The funeral business was now a crowded market, and the C of E was not the only place to go, the Revd Joy Mawdesley (Oxford) said. She mentioned the big rise in direct cremations and reminded the Synod: “Cost often dictates choices.”

The Revd Dr Jo Kershaw (Universities and TEIs) observed that the Church of Scotland did not charge funeral fees. “I’m rather tired of being ashamed about [charging],” she said.

The Archbishop of York was pleased with and supportive of the amendments: “The time has come for us at the very least to step back and do a rethink of these things.”

The Bishop of Birkenhead, the Rt Revd Julie Conalty (Northern Suffragans), was prepared to “support any amendment if it will keep the fee down. Support this amendment,” she urged Synod in the latter stages. “[Otherwise] I may be forced to sell indulgences.”
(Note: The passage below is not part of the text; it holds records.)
Calculated properties

LaYInGa, (110) film, about 8 Å thick, with Tl for the outermost In by DFT (PBEsol) → work function 3.48 eV
Pd2AgSn4 intermetallic (R-3m), (10-11) surface, 7.5 Å thick film by r2SCAN meta-GGA → work function 4.35 eV
SrPdAuSn2 intermetallic (P4/nmm), (100) surface, 4.7 Å thick film by r2SCAN meta-GGA → work function 3.61 eV
ScGaAl intermetallic (Pnma), (001) surface, 7.9 Å thick film by HSE06 hybrid DFT → work function 3.33 eV
MnAl2 intermetallic (Fddd), (010) surface, 3.9 Å thick film by HSE06 hybrid DFT (remark: doubtful) → work function 4.68 eV
gadolinium nickel arsenide GdNi4As2 (P4_2/mnm), (100) surface, 3.6 Å thick film by HSE06 hybrid DFT (remark: doubtful) → work function 4.42 eV
Ba4Sr2Ca3 (C2/m), (010) surface, 7.0 Å film by r2SCAN meta-GGA → work function 2.48 eV
Nb3W intermetallic (R-3m), (0001) surface, 3.7 Å thick film by r²SCAN+SOC → work function 3.72 eV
[revPBE] VTaB₄ (Immm, #71) (remark: doubtful: it includes the strain energy of another functional's geometry): mixing energy relative to TaB₂ and VB₂ in the P6/mmm structure = 7.368 meV per atom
{"formula": "monoclinic Hf1 O7 Si2 Sn1", "sg": "C2", "xc": "r2SCAN", "volume [Å³ per atom]": 12.7}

Within HSE06 hybrid DFT, La3Sc2Al2BO12 [I41/acd, tetragonal] is found to have an E_f of -3.4 eV per atom.
In the lab, ZnS (F-43m) shows a formation enthalpy of -206 kJ/mol (zincblende, 298.15 K). Within r2SCAN+rVV10, zinc blende ZnS [F-43m, cubic] is found to have an E_f of -1.0 eV per atom.
Within r2SCAN+rVV10, ordered K0.5Li0.5Sn [I41/acd, tetragonal] is found to have an E_f of -0.3 eV per atom.
Within r2SCAN meta-GGA, Mn2TiSi [Fm-3m] is found to have an E_f of -0.4 eV per atom.
MgP2 [Pna21, orthorhombic] was studied in r2SCAN meta-GGA, where its E_f equals -0.5 eV per atom.
Ti6Sn2N [Fm-3m, cubic] was studied in r2SCAN meta-GGA, where its E_f equals -0.7 eV per atom.
LiBe2BO4 [I-42m, tetragonal] was studied in r2SCAN meta-GGA, where its E_f equals -2.7 eV per atom.
PbZn6In8Se20 [I-4] was studied in r2SCAN+rVV10, where its E_f equals -0.7 eV per atom.
Ca2GeSiN4 [I-4, tetragonal] was studied in HSE06 hybrid DFT, where its E_f equals -1.0 eV per atom.
CuBF4 [I-4, tetragonal] was studied in HSE06 hybrid DFT, where its E_f equals -2.4 eV per atom.
Within HSEsol, HgGa2O4 [Fd-3m, cubic] is found to have an E_f of -1.5 eV per atom.
Within r2SCAN meta-GGA, PdInSb [Cmce] is found to have an E_f of -0.3 eV per atom.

At 85, David Ashton (Leeds) admitted “a keen interest in what we’re debating”.

In light of the strength of feeling about fees, a need was expressed for legislative changes to the Ecclesiastical Fees Measure 1986 itself. The Synod voted in favour of the amended Order by 262-3 with five recorded abstentions. The draft order would now be referred to the Archbishops’ Council.

Mr Hughes praised the Synod for its “patience and perseverance”.